Friedman begins by closing the door on the European Age and the dawn of the American Age (the 21st century). His mantra: Expect the unexpected. China will fragment and therefore exclude it from being a major player in the 21st century. Japan, Poland, and Turkey will emerge as threats to the United States and require monitoring. The battleground for late 21st century war will take place in space.
All of Freidman’s geopolitical forecasting is founded on a handful of statements. First, that “the inherent power of the United States coupled with its geographic position makes the United States the pivital actor of the twenty-first century” (p 5). The U.S. has access to both the Atlantic and Pacific Oceans with naval bases around the world as well as a presence in space.
Secondly, “the United States doesn’t need to win wars. It needs to simply disrupt things so the other side can’t build up sufficient strength to challenge it” (p 5). The current U.S. – Jihadist war, for example, has effectively kept the Islamic world fragmented. A unified enemy is much harder to defeat.
And finally, the United States owes much of its current power to its well armed and advanced global navy. The future of its power will reside in advancements in space. “Where humanity goes, war goes. And since humanity will be going into space, there will be war in space” (p 183).
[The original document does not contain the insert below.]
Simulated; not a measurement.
{"formula": "LiNiCr4Se8", "space_group": "F-43m", "property": "relaxed structure and formation energy", "method": {"name": "r²SCAN", "program": "dft", "known_error": "On magnetic metals in our tests, it missed measured formation enthalpies by 0.08 eV per atom and volumes by 2% on average. Its competing phases and elements may have used any of our builds. Put on one zero, their energies agreed within 0.13 meV per atom in nine of ten, but about one magnetic run in fifty ended in another state."}, "notes": ["A learned potential took the relaxation's first steps, and DFT finished it. No distortion of lower symmetry was looked for, except any that an order of spins or orbitals brings, so the crystal may be unstable against one.", "The hull is built from a list of measured and predicted phases of these elements, in the same method. Most of those were relaxed by a learned potential and then loosely by DFT, which in a few left the potential's cell as it was.", "In our tests the cohesive energies of 22 transition metals missed by 0.4 eV per atom on average, and a compound carries its elements' errors in proportion.", "A label such as Se1 counts that element's sites, in the structure's order.", "Our list of phases has no other structure of this formula, so none was compared.", "Without a U, r²SCAN can turn an insulating sulfide or selenide with moments into a metal, as r²SCAN did GaV₄S₈ in our tests, though most such metals had no gap in HSE06 either.", "r²SCAN can give a metal moments that are too large, or that the real one lacks, and can choose the wrong order."], "caution": "Some of these results are doubtful; see the notes after them.", "values": {"formation_energy_eV_per_atom": -0.807, "energy_above_hull_meV_per_atom": 23, "cohesive_energy_eV_per_atom": 3.69, "band_gap_eV": 0.0, "states_at_fermi_level_per_eV_per_atom": 0.25, "unenhanced_sommerfeld_coefficient_mJ_per_K2_per_mol_of_atoms": 0.58, "density_g_per_cm3": 5.29, "volume_Å3_per_atom": 20.29, "magnetic_order": "ferrimagnetic", "kind_of_order_is_decided_in_this_method": true, "net_moment_μB_per_formula_unit": 9.17, "dimensions_of_bonding": 3, "is_polar": false, "nearest_neighbours_Å": {"Ni–Se": 2.37, "Li–Se": 2.44, "Cr–Se": 2.49}, "neighbours": {"Li": "4 Se at 2.44 Å [LiSe₄ tetrahedron]", "Ni": "4 Se at 2.37 Å [NiSe₄ tetrahedron]", "Cr": "6 Se (3 at 2.49 and 3 at 2.57 Å) [CrSe₆ octahedron, angles 86 to 94°]", "Se1": "1 Ni at 2.37 Å and 3 Cr at 2.57 Å", "Se2": "1 Li at 2.44 Å and 3 Cr at 2.49 Å"}, "shortest_distances_of_other_pairs_Å": {"Cr–Cr": 3.63}, "lowest_mixture_of_other_formulas": [{"formula": "Cr2Se3", "space_group": "R-3", "share_of_atoms": 0.536, "formation_energy_eV_per_atom": -0.834, "structure_is_from": "the Materials Project"}, {"formula": "LiCrSe2", "space_group": "P-3m1", "share_of_atoms": 0.286, "formation_energy_eV_per_atom": -1.118, "structure_is_by_analogy": true}, {"formula": "Ni3Se4", "space_group": "Fd-3m", "share_of_atoms": 0.125, "formation_energy_eV_per_atom": -0.368, "structure_is_from": "the Materials Project"}, {"formula": "NiSe2", "space_group": "Pa-3", "share_of_atoms": 0.054, "formation_energy_eV_per_atom": -0.325, "structure_is_from": "the Materials Project"}], "energy_above_that_mixture_meV_per_atom": 23}, "structure": {"cell": {"a": 10.435}, "sites": [["Li", "4a", 0, 0, 0], ["Ni", "4c", 0.25, 0.25, 0.25], ["Cr", "16e", 0.6271, 0.6271, 0.6271], ["Se", "16e", 0.3813, 0.3813, 0.3813], ["Se", "16e", 0.8652, 0.8652, 0.8652]], "relaxed_in": "r²SCAN", "before_relaxation": {"source": "a calculated one, made by putting other elements into a structure from the Materials Project or the Crystallography Open Database and relaxing it with the learned potential PET-OMat", "space_group": "F-43m", "cell": {"a": 10.421}, "sites": [["Li", "4a", 0, 0, 0], ["Ni", "4c", 0.25, 0.25, 0.25], ["Cr", "16e", 0.6264, 0.6264, 0.6264], ["Se", "16e", 0.381, 0.381, 0.381], ["Se", "16e", 0.8653, 0.8653, 0.8653]]}}, "notes_on_the_results": {"notes": ["The states at the Fermi level are averaged over about 0.1 eV. Its bands overlap so little that this average may be what gives it most of them, so they and the Sommerfeld coefficient are only rough.", "Through its 4 Se, Li shares corners with 12 Cr. Through its 4 Se, Ni shares corners with 12 Cr. Through its 6 Se, Cr shares edges with 6 Cr, and corners with 3 Li and 3 Ni.", "The formation energy is relative to bcc Li, ferromagnetic fcc Ni, antiferromagnetic bcc Cr and trigonal Se.", "It has no gap, as the valence and conduction bands overlap, by at least 0.17 eV."]}, "run_times": {"relaxation_and_ground_state": ["The learned potential PET-OMat, first guess at the structure, which DFT may not use (14 atoms): 13 s on 4 vCPUs (AMD EPYC).", "r²SCAN single point, 4 runs (14 atoms, 4×4×4 k-mesh, spin-polarised): from 57 s to 4.9 min (light settings) on 4 vCPUs (Intel Xeon), summing to 9.0 min.", "r²SCAN relaxation, 4 runs (14 atoms, spin-polarised): from 22 s (5×5×5 k-mesh, 4 steps) to 48 s (5×5×5 k-mesh, 7 steps) on 16 vCPUs (Intel Xeon), summing to 2.5 min.", "r²SCAN single point, 14 runs (14 atoms): from 15 s (5×5×5 k-mesh, light settings) to 95 s (7×7×7 k-mesh, spin-polarised) on 4 vCPUs (Intel Xeon), summing to 12 min.", "r²SCAN single point, 5 runs (spin-polarised, light settings): from 13 s to 30 s (both of those: 28 atoms, 64 k-points) on 16 vCPUs, summing to 2.0 min.", "r²SCAN single point with band energies, 3 runs (14 atoms, 7×7×7 k-mesh, spin-polarised): from 24 s (bands at 18 k-points) to 52 s (bands at 108 k-points) on 16 vCPUs (Intel Xeon), summing to 1.9 min.", "Together these used 3.1 vCPU-hours."]}}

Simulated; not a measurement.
{"formula": "Cr3Mn2N", "space_group": "P4_1", "property": "electric field gradients and quadrupole couplings", "method": {"name": "r²SCAN", "program": "dft", "known_error": "In our tests on 74 crystals, none a known magnet or with a U, 83 quadrupole couplings lay typically 10% from the measured ones, but small ones can be far off, and in four salts with nearly degenerate d orbitals Fe's Mössbauer splittings were mostly 1.6 to 3 times too large."}, "notes": ["The gradients are for atoms at rest. Vzz is the tensor's principal value of largest size. A coupling is the size of eQVzz/h, for the isotope's tabulated quadrupole moment Q (Stone, IAEA, INDC(NDS)-0833, 2021). A site's number counts its element's sites in the structure's order.", "The gradients are those of the magnetic state, whose order, uneven filling of the orbitals or slight distortion can give a site a gradient or an asymmetry that the structure's symmetry forbids. Where it makes a site's atoms differ, the largest is given. An NQR line leaves out the hyperfine field of that order, which would split it.", "The remaining notes are on the crystal's structure and ground state.", "r²SCAN can give a metal moments that are too large, or that the real one lacks, and can choose the wrong order.", "r²SCAN's large moments on Mn made several metals' volumes over 5% too large in our tests.", "r²SCAN puts the magnetic metals Cr, Fe and Co too low in energy beside many of their compounds, so this crystal's energy above the hull may be too high."], "caution": "Some of these results are doubtful; see the notes after them.", "structure": {"cell": {"a": 6.612, "c": 6.604}, "sites": [["Cr", "4a", 0.0375, 0.4608, 0], ["Cr", "4a", 0.1155, 0.2165, 0.6538], ["Cr", "4a", 0.3008, 0.378, 0.3437], ["Mn", "4a", 0.0903, 0.8326, 0.8148], ["Mn", "4a", 0.3182, 0.5776, 0.6893], ["N", "4a", 0.1273, 0.6177, 0.2557]], "relaxed_in": "r²SCAN", "starting_structure": "a calculated one from the Alexandria database"}, "values": {"sites": {"Cr1": {"Vzz_1e21_V_per_m2": 2.96, "asymmetry": 0.8, "isotope": "53Cr", "quadrupole_coupling_size_MHz": 10.7, "highest_NQR_line_MHz": 5.91}, "Cr2": {"Vzz_1e21_V_per_m2": 2.27, "asymmetry": 0.61, "isotope": "53Cr", "quadrupole_coupling_size_MHz": 8.24, "highest_NQR_line_MHz": 4.37}, "Cr3": {"Vzz_1e21_V_per_m2": 2.7, "asymmetry": 0.92, "isotope": "53Cr", "quadrupole_coupling_size_MHz": 9.78, "highest_NQR_line_MHz": 5.54}, "Mn1": {"Vzz_1e21_V_per_m2": 1.73, "asymmetry": 0.61, "Vzz_axis": "at 58° to its shortest bond (to Mn)", "isotope": "55Mn", "quadrupole_coupling_size_MHz": 13.8, "highest_NQR_line_MHz": 3.89}, "Mn2": {"Vzz_1e21_V_per_m2": 1.02, "asymmetry": 0.63, "Vzz_axis": "at 13° to its shortest bond (to Mn)", "isotope": "55Mn", "quadrupole_coupling_size_MHz": 8.13, "highest_NQR_line_MHz": 2.29}, "N": {"Vzz_1e21_V_per_m2": 0.4, "asymmetry": 0.31, "isotope": "14N", "quadrupole_coupling_size_MHz": 0.2, "highest_NQR_line_MHz": 0.165}}}, "ground_state": {"method": "r²SCAN", "program": "dft", "energy_above_hull_meV_per_atom": 141, "magnetic_order": "antiferromagnetic"}, "notes_on_the_results": {"notes": ["By Löwdin's projections, Mn1's d orbitals hold 5.62 electrons, and dxy + dx²−y² − (dxz + dyz)/2 − dz² is +0.03, with z along the axis of Vzz; Mn2's d orbitals hold 5.62 electrons, and dxy + dx²−y² − (dxz + dyz)/2 − dz² is +0.01, with z along the axis of Vzz. These counts move charge from anions to cations, so they compare only between sites with like neighbours, and to about 0.03 electron. A positive imbalance makes Vzz more positive, but uneven p orbitals, which aren't counted, often outweigh it.", "At Cr1, Cr2, Cr3 and N, a coarser mesh of k-points may change the gradient by up to a quarter, or by 0.04 × 10²¹ V/m² where it is small.", "Where the asymmetry is near 1, Vzz's sign and axis say little.", "The remaining notes are on the crystal's structure and ground state.", "The crystal's relaxation began in space group P4_132 with 24 atoms in the primitive cell, and didn't keep that symmetry.", "A non-collinear magnetic order, of which none was calculated, is likely to be lower."]}, "run_times": {"this_property": ["r²SCAN single point with electric field gradients, 2 runs (24 atoms, spin-polarised): 8.0 min (320 k-points) and 28 min (640 k-points) on 16 vCPUs (Intel Xeon).", "r²SCAN single point (24 atoms, 320 k-points, spin-polarised): 8.7 min on 16 vCPUs (Intel Xeon).", "Together these used 12 vCPU-hours."]}}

Backing Friedman’s forecast for war in space and the use of robots is P.W. Singer’s presentation (Military Robots and the Future of War) on the current state of robotics in military use or prototype stages during the TED convention (filmed February 2009).
This book has challenged much of what I thought I understood. As I read it, I often thought, “I don’t know what I don’t know.” Of course, anyone who has read Ursula Le Guin’s “The Ones Who Walk Away from Omelas” will understand the concept of ‘utopia’ (industrialized countries) based up on the abject suffering of others (third and even second-world countries). As the United States exerts its will to remain the global superpower, other countries will be forced to keep to themselves, to keep quite (though many will not), else risk the subtle wrath of an economic, political and militaristic giant (and so be chastised). After reading The Next 100 Years,I am put in my place, if you will. It is humbling and humiliating to realize what our position has cost us morally and what it will continue to cost but I am not so hypocritical as to denounce our actions. Nor do I see droves of the religious walking away from Omelas.
Perhaps our comfort and complacency will lead to our eventual collapse, but, according to Friedman, it won’t happen in my life time, nor that of my children’s. And there is no guarantee that our successor will be any more judicious. In fact, Friedman’s mise en scene slants toward Machiavellianism.
Now, what does this mean for Libraries? Equality within an unequal and chaotic system? Truth within a corrupt system? Compassion within a cruel system? Because Freidman’s forecasting is based on one more important truth: history repeats itself. We are, essentially, stuck in a system, following a pattern of behaviour driven by a fundamental truth: we cling to that which we were born into – our country. Countries that have fought will fight again. Countries that have crumbled from within will do so again, and this time, their vulnerability in a global society will spell almost certain doom for them.